Accountancy Age has learned that the highly respected Financial Reporting Review Panel will review the accounts of hundreds of listed companies every year on a risk-based approach.
The move is a totally new method, not only for the panel, but also among existing regulators. US watchdog, the Securities and Exchange Commission, instead looks at all company accounts on a three-year rotation.
The panel’s proactive move is based on a recommendation by a government body set up to examine accountancy regulation, which included an overhaul of the Financial Reporting Council led by Sir Bryan Nicholson.
The FRRP’s budget is to rise by a factor of 10 to around £3m, which will be used to recruit top-flight people to actively check that companies are complying with accounting and disclosure rules.
Ian Brindle, deputy chairman of the FRRP, told Accountancy Age: ‘We are bound to look at financial statements that measure in the hundreds.

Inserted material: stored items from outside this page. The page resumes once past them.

At 300 K, Y2CrFe0.1Sb0.9O7 [Fd-3m] has an ML-estimated elastic constant C12 of 109 GPa.
At 300 K, Cs3Rb4Na3W2Cl18 has an ML-estimated elastic constant C12 of 11.1 GPa.
At 300 K, Rh3Si has an ML-estimated elastic constant C12 of 172 GPa.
formula & symmetry & method & predicted band gap [eV] \\
\hline
Mg₄AgI₅ & R3m & ML-HSE06 & 1.6 \\
sodium bromite (NaBrO₂) & P2₁/c & ML-HSE06 & 3.9 \\
Rb2MgRuO4 & I-4 & ML-HSE06 & 2.2 \\
CuLa₄YbTe₈ & P4̄2m & ML-HSE06 & 0.1 \\
La₅Zn₂Ga₃O₁₄ & Pnnm & ML-DD-RSH-CAM with spin-orbit coupling & 5.2 \\
KBa₂Zn₃P₂H₅ & P3m1 & ML-HSE06 & 2.1 \\
ordered Mg₀.₄Zn₀.₆Se & I4̄m2 & ML-HSE06 & 2.8 \\
Hf2TiCu4Si4 & Immm & ML-HSE06 & 0.0 \\
SrCaMgAsP & Cmc2₁ & ML-GW (G0W0 from r2SCAN) & 2.3 \\
CuCo3Sn2S8 & Imm2 & ML-HSE06 & 1.2 \\
Sc₂₉Te₂As₇Se₂₁ & Amm2 & ML-HSE06 & 0.0 \\
NaZnInSe₃ & P2₁/m & ML-G0W0 with spin-orbit coupling & 2.2 \\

Estimates, from a fitted model

Columns: ML-estimated enthalpy of formation [eV/atom]; ML-estimated thermal conductivity [W m⁻¹ K⁻¹]; ML-estimated volume per atom [Å³]; ML-estimated bulk modulus [GPa]
TiZn, -0.23 31 15.61 107
Tl10S2I6Cl3, -0.62 0.26 34.3 17.4
Ba5Sb3F, -1.7 0.80 36.9 32.2
Ti0.49Nb0.51, -0.04 17 17.71 131
TmIn4, -0.35 35 24.5 56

| Formula | Symmetry | System | Method | Remark | Result |
|---|---|---|---|---|---|
| a-SnO₂-ZnO-Ta₂O₅ (24 mol% ZnO and 4.2 mol% Ta₂O₅, balance SnO₂) | - | - | ML-r²SCAN+rVV10 | a learned potential made the glass | formation energy relative to the pure elements -1.84 eV atom⁻¹ |
| orthorhombic PuMoRh | P2₁2₁2₁ | - | ML-GGA-PBEsol | - | ρ(300 K) 120 micro-ohm cm |
| AlInO2 | Cm | - | ML-GGA-PBEsol | - | estimated electronic band gap 0.00 eV |
| CsVAg2As4O10 | I-42d | (001) surface, from the bulk band edges | ML-HSE | - | ionization energy 5.70 eV |
| cubic ZnRh₃₁ | Pm-3m | - | ML-r²SCAN | - | estimated electronic band gap 0.00 eV |
| GdB₆ contact on SiGe(001) | - | - | ML-r²SCAN | - | areal energy density of the interface 1.17 J/m^2 |
| orthorhombic NH₄NaBeF₄ | Pna2₁ | - | ML-r²SCAN | - | incompressibility 33.9 GPa |
| amorphous Be0.6Zr0.4O1.4 on InGaAs2 | - | - | ML-r²SCAN with hybrid band edges | a learned potential made the glass; this method failed a lab check | conduction band offset (Be₀.₆Zr₀.₄O₁.₄ minus InGaAs₂) 2.95 eV |
| rhombohedral Sr₂Mg₇AgTe₉(11-20) | R3m | - | an ML model of the study of adsorption in HSE06+D4 (starting from r²SCAN+rVV10's structures) | - | energy change on hydrogen adsorption using the HSE06 hybrid functional with Grimme's D4 dispersion -0.33 eV |
| rhombohedral TiTa(VO₄)₃ | R-3 | - | ML-r²SCAN | - | shear modulus 33.6 GPa |
| a-HfO₂-P₂O₅-CaO (25.8 mol% P₂O₅ and 8.8 mol% CaO, balance HfO₂) | - | - | ML-r²SCAN+rVV10 | a learned potential made the glass | Young modulus 84 GPa |
| a-Ge₆₀Se₂₄Te₁₆ | - | - | ML-r²SCAN with HSE06's shift | a learned potential made the glass; this method failed a lab check | estimated Tauc optical gap 0.44 eV |
| Cr2Co2Ni2SnSb | Pmmm | (112) surface | ML-RPBE | - | RPBE ΔE_ads(*C) 1.79 eV |
| La₂Sn₅ contact on Si(110), with W segregation | - | - | ML-r²SCAN with HSE06 band edges | this method failed a lab check | φBn 0.59 eV |
| CsMnO4 | Pnma | - | ML-r²SCAN | without LO-TO splitting | highest phonon wavenumber at q = 0 (without LO–TO splitting) 1021 1/cm |
| trigonal Ca₂GeI₆ | P-31m | - | ML-r²SCAN+rVV10 | - | incompressibility 15.8 GPa |
| rhombohedral La₅Mg | R32 | - | ML-r²SCAN | - | bare plasma frequency ωpl 2.45 eV |
| zircon-structured YVO₄(100)–AgMg(110) interface | - | - | ML-r²SCAN+rVV10 | this method failed a lab check | interfacial cleavage energy 0.89 J/m^2 |
| junction between MgTe and HgₓCd₁₋ₓTe (x = 0.1875) (substrate: CdTe(001)) | - | - | ML-HSE06 with spin–orbit coupling | this method failed a lab check | valence-band offset (MgTe minus Hg₀.₁₈₇₅Cd₀.₈₁₂₅Te) -0.76 eV |
| tetragonal NbCr₃Ni₂Rh | P-4m2 | - | ML-HSE | - | estimated electronic band gap 0.00 eV |
| a-Bi₂O₃-Ta₂O₅-TiO₂ (32.7 mol% Ta₂O₅ and 23 mol% TiO₂, balance Bi₂O₃) | - | - | ML-r²SCAN with HSE06's shift | a learned potential made the glass; this method failed a lab check | estimated Tauc optical gap 3.87 eV |
| Pd(100)/1L-α-In₂Se₃ (octahedral In down) junction | - | - | ML-r²SCAN+rVV10 with HSE06 band edges | this method failed a lab check | φBn -0.15 eV |
| junction between CaTiO₃ and BaTiO₃ (substrate: YAlO₃(001)) | - | - | an ML model of a dielectric-dependent hybrid with spin–orbit coupling | this method failed a lab check | valence-band offset (CaTiO₃ minus BaTiO₃) -0.34 eV |
| rhombohedral CsDyS₂ | R-3m | - | ML-r²SCAN and r²SCAN+rVV10 | - | ε∞ 4.67 |
| hexagonal W₂Co₃Cu | P6₃/mmc | - | ML-r²SCAN | - | bare plasma frequency ωpl 3.21 eV |
| trigonal LaCdIO₆ | P312 | - | ML-r²SCAN | - | CBM effective mass 0.56 m_0 |
| junction between InAs₁₋ₓPₓ (x = 0.8125) and In₀.₅Ga₀.₅As₀.₉₃₇₅P₀.₀₆₂₅ (substrate: GaAs(001)) | - | - | ML-HSE06 with spin–orbit coupling | this method failed a lab check | valence-band offset (InAs₀.₁₈₇₅P₀.₈₁₂₅ minus In₀.₅Ga₀.₅As₀.₉₃₇₅P₀.₀₆₂₅) -0.29 eV |
| Sr(111) on NbB(111) (CrB structure) | - | - | ML-r²SCAN+rVV10 | this method failed a lab check | interfacial cleavage energy 1.95 J/m^2 |
| hexagonal Cd₃Ni | P6₃/mmc | - | ML-r²SCAN+rVV10 | - | formation energy from the elements 0.06 eV atom⁻¹ |
| junction between SrₓPb₁₋ₓSnO₃ (x = 0.5) and SrHfO₃ (substrate: KTaO₃(001)) | - | - | an ML model of a dielectric-dependent hybrid with spin–orbit coupling | this method failed a lab check | valence-band offset (Sr₀.₅Pb₀.₅SnO₃ minus SrHfO₃) 0.97 eV |
| rhombohedral YOF(0001)/cubic Ge(100) heterojunction | - | - | ML-r²SCAN+rVV10 with HSE06 band edges | - | valence-band offset (YOF minus Ge) -3.61 eV |
| P3121 Te(10-10) on P63/mmc Al5C3N(0001) | - | - | ML-r²SCAN+rVV10 with HSE06 band edges | - | valence-band offset (Te minus Al₅C₃N) 0.53 eV |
Estimates from a network trained on simulations for possibly hypothetical materials (not calculations)

[ML-DFT (r2SCAN)] CsAc(SO₄)₂ (P3̄): hole effective mass = 8.6 m₀
[ML-HSE06 with spin-orbit coupling where it matters, averaged at 300 K, over all directions] Ag₂CdZrTe₄ (P6₃22), carriers: holes: average effective mass of holes with the HSE06 hybrid functional = 0.33 m₀
[ML-DFT (r2SCAN)] Pb₂Fe₂O₅ (Pbcn): hole effective mass = 2.74 m₀
[ML-DFT (r2SCAN)] HfNbO3N (P21): hole effective mass = 2.04 m₀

In terms of numbers, we don’t know at the moment. We will be undergoing a learning process.’
A note of caution, however, has been sounded. Derek Brownlee, executive at the Institute of Directors, believes the volume of accounts may be too unwieldy. ‘It’s a tall order. There could be a risk of taking on too much. They would have to have a clear mandate,’ he said.
A spokesman for the Confederation of British Industry said: ‘We support the idea of a targeted approach. But we wouldn’t want all companies to have to go through this every year.’
Brindle, however, was quick to point out that the panel would not always look at the company’s entire financial statements.
The panel’s new status follows the closure of the Accountancy Foundation, and the consolidation of regulatory power into the Financial Reporting Council. In its more than 10-year history, the FRRP has never gone to court to get a company to restate its accounts.